REVIEW : "Saving Mr. Banks" (2013) - Movie by John Lee Hancock
Sometimes a movie really takes me by surprise. When that happens it is always, or almost always, because of the story. One of the aspects I don't like in a film is when it sort of forces itself upon me and presses too hard to make the point it wants to make. I guess it works at times, but usually it just takes those little emotional hints and details out of the experience that mostly is what makes the difference.
Saving Mr. Banks, on the surface, looks like an ordinary, run of the mill kind of small drama, and maybe to some extend it is. But what it does so surprisingly well is to establish characters, very quickly, that are both likeable and somewhat unlikeable (in a likeable way) and lets us get deep under their skin. This is not that easy to do and make you feel the same feelings they have but it works beautifully here.
Walt Disney (Hanks) has tried for almost 20 years to get P. L. Travers (Thompson) to sell the rights to her famous bedtime story Mary Poppins. He has not succeeded and this is not least because of extreme differences in ideals of artistic quality. Travers will not let Walt Disney-fy her beloved and very personal story.
And the personal aspects of her story and her characters are what drives this movie forward. Disney is sidetracked to a supporting role in the face of the emotional journey Mrs. Travers is going to go through when she on grounds of her economy eventually agrees to go to the Disney headquarters to "supervise" a try at developing Poppins for the big screen.
From the first word Travers utters it is pretty clear that she is a woman who is used to get things her way. At the same time we also get an idea that her behaviour may have something to do with things that happened a long time ago in her childhood and has something to do with her father.
The people at Disney, including Walt, do everything they can to please her and try to fit her at times weird ideas into what could possibly be an adaptation of something looking like a Disney production. But it is an uphill battle and more than a few times it seems that Travers is against everything just for being against everything.
As we get to know her backstory better, the reason for her behaviour and her relation to the story starts to unfold and take shape. In fact, it is close to becoming the back story that takes steals the show rather than the somewhat simplistic Disney "environment" she is in.
We do get a bit of cultural clash between the colourful Disney fantasy and the more stiff upper lip English form that is Poppins. And Travers leaves no doubt about where she stands on the "quality" of Disney´s "animation" and maybe slightly sentimental style.
Halfway through the second act, when Travers hostility is dangerously close to becoming repetitive, the movie takes on a more serious and deeper expression. She starts to realise, slowly but surely, that maybe facing what she needs to face is what she needs to do to get on with her life. Her own childhood "traumas" and Mary Poppins go so closely in hand, that if she keeps it locked up for ever - she herself will lock up emotionally, forever.
And maybe letting Disney, under her helm, adapt the thing into a movie is the katharsis that she needs. Her backstory, which is a very moving and joyful relation to her father, a rare case in movies when a relation between a parent and a child is expressed as positive (and not least by a father), and serves as an expression of how she finally comes through to the other end.

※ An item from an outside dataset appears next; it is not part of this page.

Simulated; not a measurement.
{"formula": "La2Pd5Zn", "space_group": "I4mm", "property": "orbital make-up of the electronic states", "method": {"name": "r²SCAN, with Löwdin's projections of the states", "program": "our DFT code", "known_error": "In our tests on 61 crystals, our DFT code and VASP agreed within 0.05 eV on a centre and 1 point on a share nine times in ten, but another choice of orbitals often changes a share by 10 to 60% of itself, and typically moves a centre by 0.1 eV, or by 0.3 for an early metal's d and 0.7 for a metal's p."}, "notes": ["Our DFT code projects the states on free atoms' orbitals, made orthogonal by Löwdin's method, and our own script averages over energy, so counts and shares are approximate.", "A shell's centre is the mean energy of the middle 80% of its filled states, over all its element's atoms, and its marks are the means around their 10% and 90% points. Its count includes its share of the bonds, so a formally empty shell has one too.", "In our tests against measurement (in arXiv:1505.05245 and arXiv:2007.11150), r²SCAN put the d states of Zn and Cd 1.6 to 3.2 eV too high.", "Energies are from the Fermi level, and states are counted down to −12 eV, or −17 for La 5d and Zn 3d. A shell may have gaps between its marks, so its centre is a mean and needn't be a level. Weight in a distant band can pull a mark far out, and the centre too.", "Densities of states are of both spins, and are converged to about 5%, except beside narrow peaks and in dips. Those at the Fermi level are averaged over about 0.1 eV, so beside a steep edge they take in its tail.", "The d shell of La is wide enough to take in part of the neighbours' states, so its weight in the filled states and at the Fermi level can be too high.", "The f shell of La is empty in the free atom, so its count is mixed in from other states, and its weight in the filled states and at the Fermi level depends much on the projection."], "caution": "Some of these results are doubtful; see the notes after them.", "structure": {"cell": {"a": 6.228, "c": 8.319}, "sites": [["La", "4b", 0, 0.5, 0], ["Pd", "2a", 0, 0, 0.0109], ["Pd", "8c", 0.2217, 0.2217, 0.2562], ["Zn", "2a", 0, 0, 0.706]], "relaxed_in": "r²SCAN", "starting_structure": "a calculated one from the Alexandria database"}, "values": {"filled_shells": {"La 5d": {"electrons_per_atom": 2.0, "centre_eV": -3.14, "lower_mark_eV": -4.9, "upper_mark_eV": -0.7}, "La 4f": {"electrons_per_atom": 0.2, "centre_eV": -2.84, "lower_mark_eV": -4.4, "upper_mark_eV": -0.7}, "Pd 4d": {"electrons_per_atom": 9.3, "centre_eV": -3.38, "lower_mark_eV": -4.6, "upper_mark_eV": -2.2}, "Zn 3d": {"electrons_per_atom": 10.0, "centre_eV": -7.46, "lower_mark_eV": -7.6, "upper_mark_eV": -7.0}}, "states_at_the_fermi_level_per_eV_per_atom": 0.59, "mean_states_per_eV_per_atom_in_ranges_from_the_fermi_level": {"−1.5 to 0 eV": 0.27, "−0.3 to 0 eV": 0.32, "0 to 0.3 eV": 0.47, "0 to 1.5 eV": 0.66}, "shares_at_the_fermi_level_percent": {"La 5d": 27, "Pd 4d": 27, "La 4f": 4, "the rest": 42}, "states_at_the_fermi_level_per_eV_per_atom_of_its_element": {"La 5d": 0.64, "La 4f": 0.098, "Pd 4d": 0.25, "Zn 3d": 0.005}}, "ground_state": {"method": "r²SCAN", "program": "our DFT code", "energy_above_hull_meV_per_atom": 100, "magnetic_order": "none"}, "notes_on_the_results": {"notes": ["Within 1.5 eV of the Fermi level the density of states, per eV and atom and averaged over about 0.1 eV, is highest (1.05) at +1.25 eV. Within 1.5 eV of the Fermi level it is lowest (0.20) at −0.40 eV.", "The rest of the states lies in shells that aren't named, such as most elements' outer s, or in no orbital, as between the atoms. At the Fermi level it is so large that the named shells are a poor description. Most metals' empty p shells aren't projected on, so their neighbours' counts and shares take in part of that weight."]}, "run_times": {"this_property": ["Our DFT code, r²SCAN single point with density of states (8 atoms, 8×8×8 k-mesh, 15×15×15 k-mesh for the density of states): 33 s on 16 vCPUs (AMD EPYC)."]}}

I love almost everything about this movie. And that is saying a lot for something I thought would be some kind of average, mainstream sentimentalist drama. It has its share of sentimentality but it is measured correctly and dosed out at the exactly right moments. The moments when you need that sentimentality to identify with Travers emotional state.
It does not use any kind of fancy cinematography or any outlandish scenery to impress me or force emotions on me. It just does the tried and tested ways of telling a coherent and interesting story that anyone (possibly) can identify with. It is a bit of a relief that these kinds of well told, unpretentious movie-stories can still appear.
The most important aspect of this movies success though, is its ability to connect flashbacks with the "present day" story (1960´s). There are many discrete little transitional elements that echo between the timeframes and it makes it a joy to switch back and forth between them, rather than becoming a necessary explanatory tool, in order to make anything in the Disney setting work. This is an aspect I don't think I have seen so well executed before and I must sincerely recommend this movie for fitting these parts so well together, so that both timeframes work on an individual emotional level and also together in a cohesive story. Bravo.
This one gets my highest recommendations for a practically flawless gem of a delightfully watchable drama that will grab your feeling and never let you go until the end. it is a brilliantly told story about coming to terms with your past and not letting it steer your present and keep you tied up in an emotional knot. The actor performances are generally very good, in their mostly undertoned style, specifically Emma Thompson. She really shines in this role and it feels like she was pretty much born for it. Even a small chauffeur role for Giamatti is nicely incorporated.